Virginia's hotly contested Senate race between Democrat Tim Kaine and Republican George Allen has been getting national attention since early 2011, but it remains exactly where it was back then: a dead heat.
The airwaves have been flooded with ads, both positive and negative. The two candidates raised millions of dollars and outside groups have spent millions more on their behalf. They've rubbed elbows with the presidential candidates, sent their wives around the state to vouch for them and debated each other twice.

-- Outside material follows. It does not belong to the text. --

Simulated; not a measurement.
{"formula": "BaSrAg2P2", "space_group": "P-3m1", "property": "Seebeck coefficient against doping and temperature", "of": {"carriers": "holes"}, "method": {"name": "Boltzmann equation at a constant relaxation time, on r²SCAN's bands with spin–orbit coupling and without rVV10", "program": "The DFT code and BoltzTraP2 26.3.1", "known_error": "In our tests on 18 doped crystals with gaps under 1 eV in r²SCAN, it missed 76 measured coefficients by 24 μV/K in the median, and nine in ten by under 100."}, "notes": ["BoltzTraP2 interpolated the bands from 154 k-points that symmetry leaves distinct, and misses further points near the edges by about 2 meV.", "The undoped values hang on the gap, and the coefficient above all on the assumption that electrons and holes have the same relaxation time. At 300 K they hold only for a perfect crystal, since a real one's defects can outnumber so few carriers.", "Each mass is that of one parabolic band with as many holes and the same conductivity or Seebeck coefficient. Those are of the holes alone, and count the undoped crystal's own among them.", "The values without an axis are for grains of all orientations side by side.", "While one sign of carrier conducts, the coefficient depends on how the relaxation time changes with energy, and not on its length. The second set of values has scattering in proportion to the density of states, which in doped crystals missed measurements by more, nearly always falling short, and sometimes had the wrong sign.", "The highest power factor is sought among the dopings of 10¹⁷ to 10²¹ per cm³ that give the coefficient the carriers' own sign, and leave the Fermi level within 0.5 eV of the gap.", "Doping only moves the Fermi level in the static crystal's bands, which is crude at 10²¹ per cm³. Phonon drag and polarons are left out, and whether the crystal can be so doped or so heated isn't calculated."], "caution": "Some of these results are doubtful; see the notes after them.", "values": {"net_doping_per_cm3": [1e+18, 1e+19, 1e+20, 1e+21], "seebeck_coefficient_microvolt_per_K": {"300 K": [375, 194, 62, null], "600 K": [250, 272, 116, null], "900 K": [141, 196, 156, null]}, "seebeck_coefficient_with_scattering_by_density_of_states_microvolt_per_K": {"300 K": [286, 131, 29, null], "600 K": [318, 212, 63, null], "900 K": [234, 214, 95, null]}, "seebeck_coefficient_by_axis_microvolt_per_K": {"a": {"300 K": [375, 195, 62, null], "600 K": [244, 272, 117, null], "900 K": [137, 194, 158, null]}, "c": {"300 K": [370, 188, 57, null], "600 K": [330, 266, 102, null], "900 K": [201, 221, 132, null]}}, "conductivity_over_relaxation_time_1e18_per_ohm_m_s": {"300 K": [0.12, 1.2, 11, null], "600 K": [0.32, 1.2, 10, null], "900 K": [1.6, 2.0, 9.8, null]}, "conductivity_over_relaxation_time_by_axis_1e18_per_ohm_m_s": {"a": {"300 K": [0.17, 1.7, 15, null], "600 K": [0.45, 1.7, 15, null], "900 K": [2.3, 2.9, 14, null]}, "c": {"300 K": [0.03, 0.29, 2.4, null], "600 K": [0.066, 0.27, 2.2, null], "900 K": [0.3, 0.4, 1.9, null]}}, "undoped_seebeck_coefficient_microvolt_per_K": {"300 K": 349, "600 K": 189, "900 K": 132}, "undoped_seebeck_coefficient_with_scattering_by_density_of_states_microvolt_per_K": {"300 K": 625, "600 K": 333, "900 K": 236}, "undoped_seebeck_coefficient_by_axis_microvolt_per_K": {"a": {"300 K": 331, "600 K": 180, "900 K": 128}, "c": {"300 K": 596, "600 K": 313, "900 K": 196}}, "undoped_conductivity_over_relaxation_time_1e18_per_ohm_m_s": {"300 K": 0.0024, "600 K": 0.27, "900 K": 1.6}, "undoped_conductivity_over_relaxation_time_by_axis_1e18_per_ohm_m_s": {"a": {"300 K": 0.0033, "600 K": 0.38, "900 K": 2.2}, "c": {"300 K": 0.00048, "600 K": 0.053, "900 K": 0.29}}, "undoped_carriers_of_each_sign_per_cm3": {"300 K": 1.5e+16, "600 K": 1.8e+18, "900 K": 1.2e+19}, "fermi_level_below_the_valence_band_top_eV": {"300 K": [-0.04, 0.04, 0.18, null], "600 K": [-0.1, -0.01, 0.16, null], "900 K": [-0.08, -0.04, 0.13, null]}, "conductivity_mass_in_electron_masses": {"300 K": [0.23, 0.23, 0.25, null], "600 K": [0.24, 0.24, 0.27, null], "900 K": [0.27, 0.27, 0.29, null]}, "seebeck_mass_in_electron_masses": {"300 K": [0.4, 0.42, 0.45, null], "600 K": [0.44, 0.44, 0.46, null], "900 K": [0.46, 0.46, 0.48, null]}, "highest_power_factor_over_relaxation_time_1e10_W_per_m_K2_s": {"300 K": 5.3, "600 K": 14, "900 K": 24}, "doping_at_that_power_factor_per_cm3": {"300 K": 3e+19, "600 K": 7e+19, "900 K": 1e+20}, "seebeck_coefficient_at_that_power_factor_microvolt_per_K": {"300 K": 124, "600 K": 136, "900 K": 136}, "gap_of_these_bands_eV": 0.39}, "structure": {"cell": {"a": 4.438, "c": 8.542}, "sites": [["Ba", "1a", 0, 0, 0], ["Sr", "1b", 0, 0, 0.5], ["Ag", "2d", "1/3", "2/3", 0.2653], ["P", "2d", "1/3", "2/3", 0.7391]], "relaxed_in": "r²SCAN+rVV10", "starting_structure": "a calculated one from the Open Quantum Materials Database"}, "ground_state": {"method": "r²SCAN+rVV10", "program": "dft", "energy_above_hull_meV_per_atom": 0, "magnetic_order": "none"}, "notes_on_the_results": {"notes": ["The undoped crystal's own electrons and holes change the coefficient by 10 μV/K or more up to 10¹⁹ per cm³ at 600 K and up to 10¹⁹ at 900 K, and the second set's often at heavier doping and lower temperature too. Those values hang on the gap, and on giving electrons and holes the same relaxation time. r²SCAN usually makes a gap too narrow. HSE06 gives these bands a gap of 0.72 eV.", "The bands have a gap of 0.39 eV, against a gap of 0.40 eV without spin–orbit coupling.", "Within 0.3 eV of their top, the valence bands have maxima at Γ (one valley) and at Γ (one valley, 0.03 eV lower).", "A null Seebeck coefficient at one doping is where the Fermi level would lie over 0.5 eV beyond the gap, which wasn't calculated.", "The remaining notes are on the crystal's structure and ground state.", "In r²SCAN+rVV10, a gap as narrow as this crystal's is often half the real one, or less."]}, "run_times": {"this_property": ["r²SCAN single point, 2 runs (6 atoms): 12 s (75 k-points) and 18 s (375 k-points) on 4 vCPUs (Intel Xeon).", "r²SCAN single point with band energies, 2 runs (6 atoms, 196 k-points): 25 s (bands at 118 k-points) and 28 s (bands at 38 k-points) on 4 vCPUs (Intel Xeon).", "r²SCAN+SOC single point with band energies, 3 runs (6 atoms, 196 k-points): from 8 s (bands at 32 k-points) to 16 s (bands at 109 k-points) on 16 vCPUs (AMD EPYC), summing to 34 s.", "r²SCAN+SOC single point with band energies (6 atoms, 196 k-points, bands at 9 k-points): 43 s on 4 vCPUs (Intel Xeon).", "BoltzTraP2, band interpolation and Boltzmann transport (6 atoms, 7 bands, 154 irreducible k-points): 24 s on 4 vCPUs (AMD EPYC).", "BoltzTraP2, band interpolation and search for valleys (6 atoms, 7 bands, 154 irreducible k-points): 17 s on 4 vCPUs (AMD EPYC).", "Together these used 20 vCPU-minutes."]}}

Still, nearly every poll shows the two former governors neck-and-neck, a deadlock one of them hope to finally break Thursday when Kaine and Allen square off for their first televised debate, the first chance many Virginians will have to see them.
|When: Thursday, 12 p.m.|
|Where: Capitol One Bank Auditorium, McLean|
|Host: Fairfax County Chamber of Commerce and NBC4|
|TV: NBC4 (Live). Replayed Sunday after Press Pass|
|When: Oct. 8|
|Host: AARP, League of Women Voters Virginia, WVCE Public Radio and WTVR CBS 6 TV|
|When: Oct. 18|
|Host: WSLS NBC 10 and Virginia Tech|
"These two campaigns have tried just about everything to break away from their rival and nothing has really moved the needle," said Stephen Farnsworth, a political science professor at the University of Mary Washington. "Not record spending, not combative rhetoric, not presidential candidates in Virginia every few days. All indications are this is going to remain very close down to the wire."
Thursday's debate in McLean is the first of three televised meetings planned for Kaine and Allen, whose race could decide which party controls the Senate. It will also be the first chance for many Virginians to see the candidates and both will have to use the opportunity to win over voters who until now have only known them through the barrage of ads both sides have been running for months.
"Kaine is going to have to defend his support for tax increases and Allen is going to have to defend his belief that it's off the table," said Bob Holsworth, a longtime political analyst in Virginia. "On health care, Kaine has to defend Obamacare. On the other hand, Allen has to find a way to convince people he's not for people to be kicked off insurance for preexisting conditions."
Kaine has outraised Allen $10.3 million to $8 million, though both have spent much of their war chests. In addition to the $12 million in ads being run by outside groups on both sides, Kaine has reserved $4.5 million in airtime while Allen set aside $5 million.
Dan Allen, a senior adviser to Allen, said a new round of negative ads Kaine is running -- targeting Allen's gubernatorial and Senate record on fiscal issues and abortion -- shows Kaine's camp is worried.
Kaine spokesman Brandi Hoffine defended the ads, saying past records show voters how candidates will serve in Washington.
Allen has been contrasting his views on energy and defense with those of President Obama, a close ally of Kaine's, even though Kaine has distanced himself from the president on both issues.
Kaine has emphasized his fiscal conservatism in an attempt to win over moderate voters.
Deadlocked as they are, Kaine and Allen could end up relying on the performance of the presidential candidates in Virginia to decide their race, depending on Obama or Romney to draw voters to the polls, said Craig Brians, a political science professor at Virginia Tech.
"The main thing is the relentless drive to the center by both candidates," Brians said, "which seems to me like exactly what you want to do in a presidential election where it could tilt either way for Obama or Romney."